Over days, weeks, months and years, your marketing can become quite the beast, full of a mix of mediums, initiatives, set and forgets and those parts you’re afraid to get rid of but not really sure what they are doing for you.
If you are feeling this way, sometimes a good old reset can do the trick and force you to make some decisions about what to keep and what to through out of your marketing mix.
To begin this review start by listing in a spreadsheet all of the activity you do, where you do it and how much it costs.
Example:
Activity |
Where | $ |
Why |
Local soccer team sponsorship |
Geographical pocket to where my business is located | 2000 annually | Brand awareness locally
Giving Back |
Facebook Advertising | Targeted to set demographics | 1500 per month
18,000 annually |
Direct leads back to website |
Membership at XYZ Networking Group | CBD Location | 800 annually |
Business Development opportunity Professional Development |
After you have completed your list, then add an additional column in that is titled ‘Outcomes’.

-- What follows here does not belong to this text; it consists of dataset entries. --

Relaxed structures: Ca2NbN3

Films of Ca2NbN3 with (001) faces were cut to different thicknesses. Each has the bulk's composition, and bare surfaces. Indices refer to the conventional cell of the ordered crystal (C2/c). The in-plane lattice was held at the bulk's, and all atoms relaxed.

The (001) surface of Ca2NbN3 (C2/c), 5.3 Å film, relaxed in HSE06 (VASP):
12
Lattice="6.1681 -0.0059 0 -2.4955 5.6407 0 0 0 17.604" pbc="T T F"
Ca -1.785 4.225 6.409
N 2.732 2.593 6.62
Nb 1.811 3.654 7.835
N 2.853 5.197 7.756
N -0.124 4.373 7.982
Ca 3.527 0.994 8.084
Ca 0.394 0.465 9.52
N 1.55 2.726 9.622
N 4.741 1.896 9.848
Nb -0.385 3.445 9.769
N -1.306 4.506 10.984
Ca 3.21 2.874 11.195

The (001) surface of Ca2NbN3 (C2/c), 5.3 Å film, relaxed in PBEsol (VASP):
12
Lattice="6.1291 0 0 -2.4743 5.6074 0 0 0 17.604" pbc="T T F"
Ca -1.762 4.216 6.409
N 2.748 2.591 6.614
N 2.844 5.197 7.744
Nb 1.799 3.644 7.831
N -0.136 4.374 8
Ca 3.498 1.006 8.099
Ca 0.4 0.448 9.505
N 1.56 2.687 9.604
Nb -0.376 3.418 9.773
N 4.709 1.865 9.86
N -1.325 4.471 10.99
Ca 3.185 2.845 11.195

The (001) surface of Ca2NbN3 (C2/c), 5.3 Å film, relaxed in r2SCAN (VASP):
12
Lattice="6.1809 -0.0065 0 -2.5012 5.6522 0 0 0 17.604" pbc="T T F"
Ca -1.788 4.244 6.391
N 2.743 2.599 6.607
N 2.851 5.221 7.739
Nb 1.806 3.667 7.822
N -0.143 4.395 7.993
Ca 3.524 1.005 8.099
Ca 0.405 0.456 9.505
N 1.57 2.718 9.611
Nb -0.379 3.446 9.782
N 4.757 1.885 9.865
N -1.316 4.515 10.997
Ca 3.216 2.87 11.213

The (001) surface of Ca2NbN3 (C2/c), 7.9 Å film, relaxed in HSE06 (VASP):
18
Lattice="6.1681 -0.0059 0 -2.4955 5.6407 0 0 0 20.2397" pbc="T T F"
Ca -1.85 4.232 6.407
N 2.646 2.643 6.539
N 2.708 5.271 7.629
Nb 1.643 3.72 7.703
Ca 3.569 1.204 8.153
N -0.262 4.416 8.196
Ca 0.572 0.451 9.109
N 1.627 2.644 9.337
N 4.993 1.875 10.12
Nb -0.172 3.421 10.12
N -1.608 4.752 10.903
Ca 2.979 2.896 11.13
N 0.775 3.74 12.044
Ca 4.954 0.302 12.087
Nb -0.63 5.202 12.537
N 2.854 1.162 12.611
N 0.475 0.044 13.701
Ca 1.248 2.213 13.832

The (001) surface of Ca2NbN3 (C2/c), 7.9 Å film, relaxed in PBEsol (VASP):
18
Lattice="6.1291 0 0 -2.4743 5.6074 0 0 0 20.2397" pbc="T T F"
Ca -1.814 4.206 6.423
N 2.675 2.621 6.546
N 2.712 5.243 7.636
Nb 1.635 3.692 7.702
Ca 3.555 1.197 8.173
N -0.264 4.405 8.218
Ca 0.569 0.444 9.121
N 1.628 2.606 9.331
N 4.949 1.848 10.12
Nb -0.165 3.405 10.12
N -1.62 4.723 10.908
Ca 2.959 2.881 11.119
N 0.789 3.718 12.022
Ca 4.916 0.31 12.067
Nb -0.63 5.168 12.538
N 2.83 1.172 12.604
N 0.445 0.079 13.694
Ca 1.234 2.22 13.817

The (001) surface of Ca2NbN3 (C2/c), 7.9 Å film, relaxed in r2SCAN (VASP):
18
Lattice="6.1809 -0.0065 0 -2.5012 5.6522 0 0 0 20.2397" pbc="T T F"
Ca -1.841 4.243 6.39
N 2.667 2.64 6.522
N 2.72 5.282 7.618
Nb 1.648 3.722 7.69
Ca 3.577 1.202 8.155
N -0.265 4.432 8.195
Ca 0.574 0.45 9.107
N 1.636 2.637 9.329
N 4.996 1.867 10.12
Nb -0.172 3.428 10.12
N -1.626 4.763 10.91
Ca 2.983 2.902 11.133
N 0.784 3.748 12.044
Ca 4.96 0.3 12.084
Nb -0.638 5.212 12.55
N 2.858 1.17 12.622
N 0.462 0.055 13.718
Ca 1.248 2.23 13.849
Relaxed structures: MgHg2

Films of MgHg2 with (100) faces were cut to different thicknesses. Each has the bulk's composition, and bare surfaces. The in-plane lattice was held at the bulk's, and all atoms relaxed.

The (100) surface of MgHg2 (I4/mmm), 3.9 Å film, relaxed in PBE (Quantum ESPRESSO):
6
Lattice="8.9435 0 0 0 3.9087 0 0 0 14.9534" pbc="T T F"
Hg 1.591 1.954 6.311
Hg 7.353 1.954 6.311
Mg 4.472 1.954 6.959
Mg 0 0 7.994
Hg 2.881 0 8.642
Hg 6.063 0 8.642

The (100) surface of MgHg2 (I4/mmm), 5.9 Å film, relaxed in PBE (Quantum ESPRESSO):
9
Lattice="8.9435 0 0 0 3.9087 0 0 0 16.9069" pbc="T T F"
Hg 1.509 1.954 6.327
Hg 7.434 1.954 6.327
Mg 4.472 1.954 6.736
Mg 0 0 8.453
Hg 2.907 0 8.453
Hg 6.037 0 8.453
Mg 4.472 1.954 10.171
Hg 1.509 1.954 10.58
Hg 7.434 1.954 10.58

The (100) surface of MgHg2 (I4/mmm), 7.8 Å film, relaxed in PBE (Quantum ESPRESSO):
12
Lattice="8.9435 0 0 0 3.9087 0 0 0 18.8603" pbc="T T F"
Hg 1.527 1.954 6.23
Hg 7.417 1.954 6.23
Mg 4.472 1.954 6.737
Mg 0 0 8.253
Hg 2.972 0 8.479
Hg 5.972 0 8.479
Hg 1.5 1.954 10.381
Hg 7.443 1.954 10.381
Mg 4.472 1.954 10.607
Mg 0 0 12.124
Hg 2.945 0 12.63
Hg 5.998 0 12.63

The (100) surface of MgHg2 (I4/mmm), 9.8 Å film, relaxed in PBE (Quantum ESPRESSO):
15
Lattice="8.9435 0 0 0 3.9087 0 0 0 20.8138" pbc="T T F"
Hg 1.523 1.954 6.284
Hg 7.421 1.954 6.284
Mg 4.472 1.954 6.765
Mg 0 0 8.34
Hg 2.941 0 8.461
Hg 6.003 0 8.461
Hg 1.462 1.954 10.407
Mg 4.472 1.954 10.407
Hg 7.481 1.954 10.407
Hg 2.941 0 12.352
Hg 6.003 0 12.352
Mg 0 0 12.474
Mg 4.472 1.954 14.048
Hg 1.523 1.954 14.529
Hg 7.421 1.954 14.529

Relaxed surfaces of YPtAl (Pnma)

Miller indices refer to the conventional cell with roughly a = 6.9 Å, b = 4.4 Å, c = 7.7 Å. A slab's termination, or an adsorbate's site, needn't be the most stable one. Unless it was free, the lattice is the bulk crystal's, which may come from another functional.

A (101) slab (8 Al, 8 Pt and 8 Y atoms), relaxed in r2SCAN:
24
Lattice="4.4188 0 0 0 10.3501 0 0 0 23.9832" pbc="T T F"
Y 3.314 9.752 7.721
Y 1.105 4.817 7.941
Pt 1.105 7.662 7.957
Al 3.314 2.517 8.332
Pt 1.105 1.203 8.744
Al 3.314 6.942 8.925
Pt 3.314 4.543 9.887
Al 1.105 9.203 9.896
Al 1.105 3.153 10.517
Y 3.314 0.95 10.892
Pt 3.314 8.438 11.116
Y 1.105 6.349 11.19
Y 3.314 4.001 12.793
Pt 1.105 1.912 12.867
Y 1.105 9.4 13.091
Al 3.314 7.198 13.466
Al 3.314 1.147 14.087
Pt 1.105 5.807 14.096
Al 1.105 3.408 15.058
Pt 3.314 9.147 15.239
Al 1.105 7.833 15.651
Pt 3.314 2.688 16.026
Y 3.314 5.533 16.042
Y 1.105 0.598 16.262

A (210) slab (16 Al, 16 Pt and 16 Y atoms), relaxed in r2SCAN:
48
Lattice="7.701 0 0 0 11.2215 0 0 0 25.1099" pbc="T T F"
Pt 0.981 0.43 7.983
Y 2.395 2.946 7.97
Pt 2.87 6.041 7.983
Y 1.456 8.557 7.97
Al 0.468 5.419 8.438
Al 3.382 11.03 8.438
Al 7.085 2.409 8.558
Al 4.467 8.02 8.558
Y 5.258 4.939 9.021
Y 6.293 10.55 9.021
Pt 4.682 1.885 9.279
Pt 6.87 7.495 9.279
Pt 0.891 3.785 10.391
Pt 2.959 9.395 10.391
Y 1.392 0.776 10.691
Y 2.459 6.386 10.691
Al 3.343 3.233 11.055
Al 0.507 8.844 11.055
Al 4.36 0.253 11.302
Al 7.192 5.864 11.302
Y 6.269 2.735 11.736
Y 5.283 8.346 11.736
Pt 4.711 5.297 12.002
Pt 6.841 10.908 12.002
Pt 2.99 1.663 13.108
Pt 0.86 7.274 13.108
Y 1.432 4.225 13.374
Y 2.418 9.836 13.374
Al 0.509 1.096 13.808
Al 3.341 6.707 13.808
Al 4.358 3.727 14.055
Al 7.194 9.338 14.055
Y 5.242 0.574 14.419
Y 6.309 6.184 14.419
Pt 6.81 3.176 14.719
Pt 4.742 8.786 14.719
Pt 3.019 5.076 15.831
Pt 0.831 10.686 15.831
Y 2.443 2.021 16.089
Y 1.408 7.632 16.089
Al 0.616 4.551 16.551
Al 3.234 10.162 16.551
Al 7.233 1.541 16.672
Al 4.319 7.152 16.672
Pt 4.831 0.92 17.127
Y 5.306 4.014 17.14
Pt 6.72 6.53 17.127
Y 6.245 9.625 17.14

A (100) slab (8 Al, 8 Pt and 8 Y atoms), relaxed in r2SCAN:
24
Lattice="4.4188 0 0 0 7.701 0 0 0 28.7621" pbc="T T F"
Y 1.105 6.295 7.862
Al 1.105 3.293 8.626
Pt 3.314 4.812 8.981
Pt 1.105 0.873 9.468
Al 3.314 7.226 9.889
Y 3.314 2.447 10.682
Y 1.105 5.29 11.129
Al 1.105 0.526 11.987
Pt 3.314 6.839 12.463
Pt 1.105 2.995 12.813
Al 3.314 4.363 13.378
Y 3.314 1.419 14.19
Y 1.105 6.282 14.572
Al 1.105 3.338 15.384
Pt 3.314 4.706 15.949
Pt 1.105 0.862 16.299
Al 3.314 7.175 16.775
Y 3.314 2.411 17.633
Y 1.105 5.254 18.08
Al 1.105 0.475 18.873
Pt 3.314 6.828 19.294
Pt 1.105 2.889 19.781
Al 3.314 4.408 20.136
Y 3.314 1.406 20.9

A (112) slab (16 Al, 16 Pt and 16 Y atoms), relaxed in r2SCAN:
48
Lattice="8.2064 0 0 -3.4477 10.7128 0 0 0 24.7541" pbc="T T F"
Al 1.534 7.52 7.81
Pt 2.734 2.857 8
Y 5.024 4.742 7.989
Pt -0.206 5.644 8.046
Y 3.665 9.91 8.11
Al 2.245 0.378 8.337
Al 4.925 1.567 8.346
Y -0.208 2.773 8.573
Y -1.556 7.936 8.709
Pt 3.743 7.131 8.957
Pt 0.873 9.784 8.951
Al 2.038 5.043 9.066
Pt 0.45 0.342 10.254
Al -0.88 5.231 10.385
Pt 5.728 3.199 10.511
Y 2.803 2.324 10.676
Y 1.38 7.481 10.876
Al 4.486 8.6 10.93
Al -0.798 9.858 11.031
Y 5.748 0.247 11.206
Y 4.268 5.475 11.491
Pt 1.3 4.61 11.641
Al -0.294 2.488 11.733
Pt -1.582 7.381 11.693
Al 5.052 2.689 13.022
Pt 3.458 0.566 13.113
Pt 2.893 8.508 13.061
Y -2.957 10.415 13.263
Y -0.989 4.93 13.548
Al 2.109 6.031 13.723
Al 5.031 7.29 13.824
Y -0.069 8.409 13.878
Y 1.955 2.853 14.078
Pt 7.238 1.978 14.244
Al 2.191 10.658 14.369
Pt 4.309 4.835 14.5
Al 2.72 0.134 15.689
Pt 0.437 6.106 15.803
Pt -2.432 8.759 15.797
Y 2.867 7.954 16.045
Y 4.966 2.404 16.181
Al -0.166 3.61 16.408
Al 2.513 4.799 16.417
Y 5.853 5.98 16.644
Pt 1.517 10.245 16.708
Y 7.941 0.435 16.765
Pt 2.024 2.32 16.754
Al -0.223 8.37 16.944

Relaxed crystal structures

Ba5Re3O15Br (P63cm), relaxed in r2SCAN+rVV10:
{"group": "P6_3cm", "cell": {"a": 10.942, "c": 7.764}, "sites": [["Ba", "4b", "1/3", "2/3", 0], ["Ba", "6c", 0.2658, 0, 0.24], ["Re", "6c", 0.392, 0, 0.7936], ["O", "6c", 0.2982, 0, 0.6132], ["O", "12d", 0.1307, 0.552, 0.2545], ["O", "12d", 0.132, 0.3899, 0.9345], ["Br", "2a", 0, 0, 0.4733]]}

BaZnO2 (P3221), relaxed in r2SCAN+rVV10:
{"group": "P3_221", "cell": {"a": 5.855, "c": 6.701}, "sites": [["Ba", "3b", 0.3456, 0, "1/6"], ["Zn", "3a", 0.4147, 0, "2/3"], ["O", "6c", 0.4238, 0.2976, 0.7924]]}

Na4BaO3 (R-3m), relaxed in r2SCAN+rVV10:
{"group": "R-3m", "cell": {"a": 3.887, "c": 28.474}, "sites": [["Ba", "3a", 0, 0, 0], ["Na", "6c", 0, 0, 0.1945], ["Na", "6c", 0, 0, 0.4174], ["O", "6c", 0, 0, 0.2781], ["O", "3b", 0, 0, 0.5]]}

Na6Ba2CdO6 (P-31m), relaxed in r2SCAN+rVV10:
{"group": "P-31m", "cell": {"a": 6.555, "c": 6.222}, "sites": [["Cd", "1a", 0, 0, 0], ["Ba", "2c", "1/3", "2/3", 0], ["Na", "6k", 0.3258, 0, 0.6286], ["O", "6k", 0.3196, 0, 0.242]]}

Na10Ba2O7 (P-3m1), relaxed in r2SCAN+rVV10:
{"group": "P-3m1", "cell": {"a": 3.883, "c": 22.169}, "sites": [["Ba", "2d", "1/3", "2/3", 0.0721], ["Na", "2c", 0, 0, 0.1803], ["Na", "2d", "2/3", "1/3", 0.2506], ["Na", "2d", "1/3", "2/3", 0.322], ["Na", "2c", 0, 0, 0.3933], ["Na", "2d", "2/3", "1/3", 0.4643], ["O", "1a", 0, 0, 0], ["O", "2d", "2/3", "1/3", 0.1431], ["O", "2c", 0, 0, 0.2864], ["O", "2d", "1/3", "2/3", 0.4288]]}

Relaxed structures: P21/m TaSe3(10-1) on R-3m RbLuO2(0001)

1 cell of TaSe3(10-1) on 4 of RbLuO2(0001), with [010] along [11-20]; the film is strained by −4.2% and −4.5% in the plane and +4.1% along its normal. The learned potential PET-MAD placed the film on the substrate, for up to three pairs of terminations. DFT then relaxed up to 6 Å on each side of the interface, with the rest of the substrate held and the rest of the film rigid, and the same atoms of each slab alone.

The interface (12 Lu, 24 O, 12 Rb, 24 Se and 8 Ta atoms), relaxed in r2SCAN+rVV10:
80
Lattice="-1.6832 2.9154 0 -10.0993 -5.8308 0 0 0 50.4" pbc="T T F"
Rb -8.508 -2.971 6.837
Rb -3.459 -0.056 6.837
O -6.786 -3.917 8.716
O -1.737 -1.001 8.716
O -10.064 -3.865 8.797
O -5.014 -0.95 8.797
Lu -6.725 -1.937 9.796
Lu -1.675 0.978 9.796
Lu -8.432 -4.866 9.901
Lu -3.382 -1.951 9.901
O -8.401 -2.906 11.025
O -5.076 -2.93 10.988
O -3.351 0.009 11.025
O -0.026 -0.015 10.988
Rb -10.099 -3.887 13.074
Rb -6.733 -3.887 13.074
Rb -5.05 -0.972 13.074
Rb -1.683 -0.972 13.074
O -8.416 -4.859 15.185
O -6.733 -1.944 15.185
O -3.366 -1.944 15.185
O -1.683 0.972 15.185
Lu -8.416 -2.915 16.296
Lu -5.05 -2.915 16.296
Lu -3.366 0 16.296
Lu 0 0 16.296
O -10.099 -3.887 17.408
O -6.733 -3.887 17.408
O -5.05 -0.972 17.408
O -1.683 -0.972 17.408
Rb -8.416 -4.859 19.519
Rb -6.733 -1.944 19.519
Rb -3.366 -1.944 19.519
Rb -1.683 0.972 19.519
O -11.76 -2.904 21.645
O -8.444 -2.933 21.578
O -6.71 0.012 21.604
O -3.383 -0.011 21.585
Lu -8.412 -0.971 22.665
Lu -3.361 1.945 22.703
Lu -10.115 -3.898 22.818
Lu -5.063 -0.981 22.774
O -6.768 -1.966 23.724
O -10.038 -1.91 23.828
O -1.737 0.939 23.765
O -5.019 0.988 23.821
Rb -8.258 -2.827 25.742
Rb -3.378 -0.011 25.791
Se -2.37 2.509 28.005
Se -10.214 -2.016 28.468
Se -8.123 -0.804 29.134
Ta -10.745 -4.268 29.709
Se -2.905 0.255 30.148
Se -5.9 0.477 30.207
Ta -6.622 -1.882 31.018
Se -8.918 -3.206 31.414
Se -1.882 2.789 31.691
Ta -4.178 1.461 32.103
Se -4.902 -0.896 32.919
Se -6.214 -3.588 32.956
Ta -8.477 -4.894 33.404
Se -2.651 0.388 33.955
Se -10.655 -4.229 34.671
Se -8.451 -2.903 35.097
Se -6.915 -0.158 36.485
Se -3.036 -1.748 36.916
Se -2.618 2.371 37.634
Ta -5.209 -1.083 38.184
Se -7.482 -2.398 38.64
Se -10.475 -2.177 38.659
Ta -1.103 1.293 39.475
Se -3.392 -0.026 39.893
Se -6.458 0.14 40.179
Ta -8.743 -1.182 40.59
Se -9.474 -3.544 41.383
Se -2.368 2.508 41.43
Ta -4.641 1.196 41.888
Se -7.245 -2.261 42.447
Se -5.15 -1.042 43.167
Se -2.906 0.255 43.58

The strained slab of P21/m TaSe3(10-1) alone (24 Se and 8 Ta atoms), relaxed in r2SCAN+rVV10:
32
Lattice="-1.6832 2.9154 0 -10.0993 -5.8308 0 0 0 28.8" pbc="T T F"
Se -2.424 2.477 6.642
Se -10.25 -2.038 7.028
Se -6.474 -3.738 7.764
Ta -10.759 -4.275 8.289
Se -2.932 0.241 8.757
Se -5.925 0.464 8.835
Ta -6.646 -1.893 9.621
Se -8.942 -3.216 10.021
Se -1.902 2.775 10.291
Ta -4.198 1.449 10.714
Se -4.918 -0.904 11.539
Se -6.232 -3.597 11.571
Ta -8.499 -4.907 12.013
Se -2.673 0.375 12.563
Se -10.677 -4.242 13.279
Se -8.473 -2.916 13.706
Se -6.937 -0.17 15.093
Se -3.058 -1.761 15.524
Se -2.64 2.359 16.243
Ta -5.232 -1.095 16.792
Se -7.504 -2.41 17.249
Se -10.497 -2.189 17.268
Ta -1.125 1.281 18.084
Se -3.414 -0.039 18.501
Se -6.481 0.128 18.787
Ta -8.766 -1.194 19.198
Se -9.496 -3.556 19.992
Se -2.39 2.496 20.038
Ta -4.663 1.184 20.497
Se -7.267 -2.273 21.055
Se -5.172 -1.054 21.776
Se -2.928 0.242 22.188

Relaxed structures from a DFT study of gaseous Si(SiH3)Cl3; name: trichloro(silyl)silane

They can include metastable forms and fragments. An ion may have rearranged or come apart. Learned potentials proposed many of the starting structures.

The cation of Si(SiH3)Cl3 (3 Cl, 3 H and 2 Si atoms, charge +1, doublet), relaxed in ωB97X-D3(BJ):
8
pbc="F F F"
Si 0.598 0.559 0.957
Si -0.648 -0.606 -1.037
H -0.557 -2.001 -0.575
H 0.242 -0.189 -2.133
H -1.949 0.072 -0.916
Cl -0.562 0.027 2.472
Cl 0.504 2.454 0.389
Cl 2.371 -0.316 0.844

The anion of Si(SiH3)Cl3 (3 Cl, 3 H and 2 Si atoms, charge -1, doublet), relaxed in ωB97X-D3(BJ):
8
pbc="F F F"
Si 0.819 0.748 0.633
Si -0.531 -0.536 -0.763
H -0.486 -1.99 -0.436
H -0.087 -0.406 -2.184
H -1.965 -0.126 -0.73
Cl 0.029 0.401 2.569
Cl -0.273 2.697 0.205
Cl 2.494 -0.79 0.707
Relaxed structures: Sn2Si2CGe3

A uniaxial stress strained Sn2Si2CGe3 along [010]. Positive strain is tensile. Indices refer to the conventional cell of the ordered crystal (Amm2). The atoms and the rest of the lattice relaxed, so that the only stress is the imposed one.

Sn2Si2CGe3 (Amm2), +0.5% uniaxial strain along [010], relaxed in PBEsol (GPAW):
{"group": "Amm2", "cell": {"a": 3.935, "b": 7.784, "c": 11.138}, "sites": [["C", "2a", 0, 0, 0.6371], ["Ge", "2a", 0, 0, 0.1487], ["Ge", "4e", 0.5, 0.2454, 0.858], ["Si", "4d", 0, 0.2103, 0.7366], ["Sn", "2b", 0.5, 0, 0.0058], ["Sn", "2b", 0.5, 0, 0.5192]]}

Sn2Si2CGe3 (Amm2), +1% uniaxial strain along [010], relaxed in PBEsol (GPAW):
{"group": "Amm2", "cell": {"a": 3.93, "b": 7.823, "c": 11.109}, "sites": [["C", "2a", 0, 0, 0.6369], ["Ge", "2a", 0, 0, 0.1497], ["Ge", "4e", 0.5, 0.245, 0.8583], ["Si", "4d", 0, 0.2099, 0.7363], ["Sn", "2b", 0.5, 0, 0.0057], ["Sn", "2b", 0.5, 0, 0.5185]]}

Sn2Si2CGe3 (Amm2), +1.5% uniaxial strain along [010], relaxed in PBEsol (GPAW):
{"group": "Amm2", "cell": {"a": 3.924, "b": 7.862, "c": 11.081}, "sites": [["C", "2a", 0, 0, 0.6366], ["Ge", "2a", 0, 0, 0.1509], ["Ge", "4e", 0.5, 0.2446, 0.8585], ["Si", "4d", 0, 0.2094, 0.7359], ["Sn", "2b", 0.5, 0, 0.0059], ["Sn", "2b", 0.5, 0, 0.5178]]}

Sn2Si2CGe3 (Amm2), +1.5% uniaxial strain along [010], other dimensions held, relaxed in PBEsol (GPAW):
{"group": "Amm2", "cell": {"a": 3.94, "b": 7.862, "c": 11.17}, "sites": [["C", "2a", 0, 0, 0.6376], ["Ge", "2a", 0, 0, 0.149], ["Ge", "4e", 0.5, 0.2449, 0.8584], ["Si", "4d", 0, 0.21, 0.7363], ["Sn", "2b", 0.5, 0, 0.0052], ["Sn", "2b", 0.5, 0, 0.5187]]}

This is often the more difficult part of the task as it can be tricky to identify what hard outcomes you received.
Begin with the easier of them. If you do Facebook advertising you will be able see metrics around how many leads that sent you to your website. Take it a step further and ascertain how many converted.
If you engage in a networking group, evaluate what leads if any have come out of that group, what the value of those leads were, if there were indeed active referrers, and whether you are also able to deliver outcomes to others in the group.
Do this for each line by line item you have. You’ll soon realise what’s working and what’s not. It is also important to remember that while you may not always get hard ‘results’ from an activity, brand awareness, local profiling, giving back to a community and other more passive elements can be deemed ‘outcomes’. With this in mind allocate a portion of your marketing budget to these ‘branding’ elements and be comfortable with the outcomes that fall within this portion.
I have a previous blog post on how to manage your marketing budget, so check that one out for more details. I recommend keeping this spreadsheet as a rolling document and review items bi-annually. Don’t ever delete any items from them if you cease doing that activity, it all helps to created context when you are presented with a similar option in the future.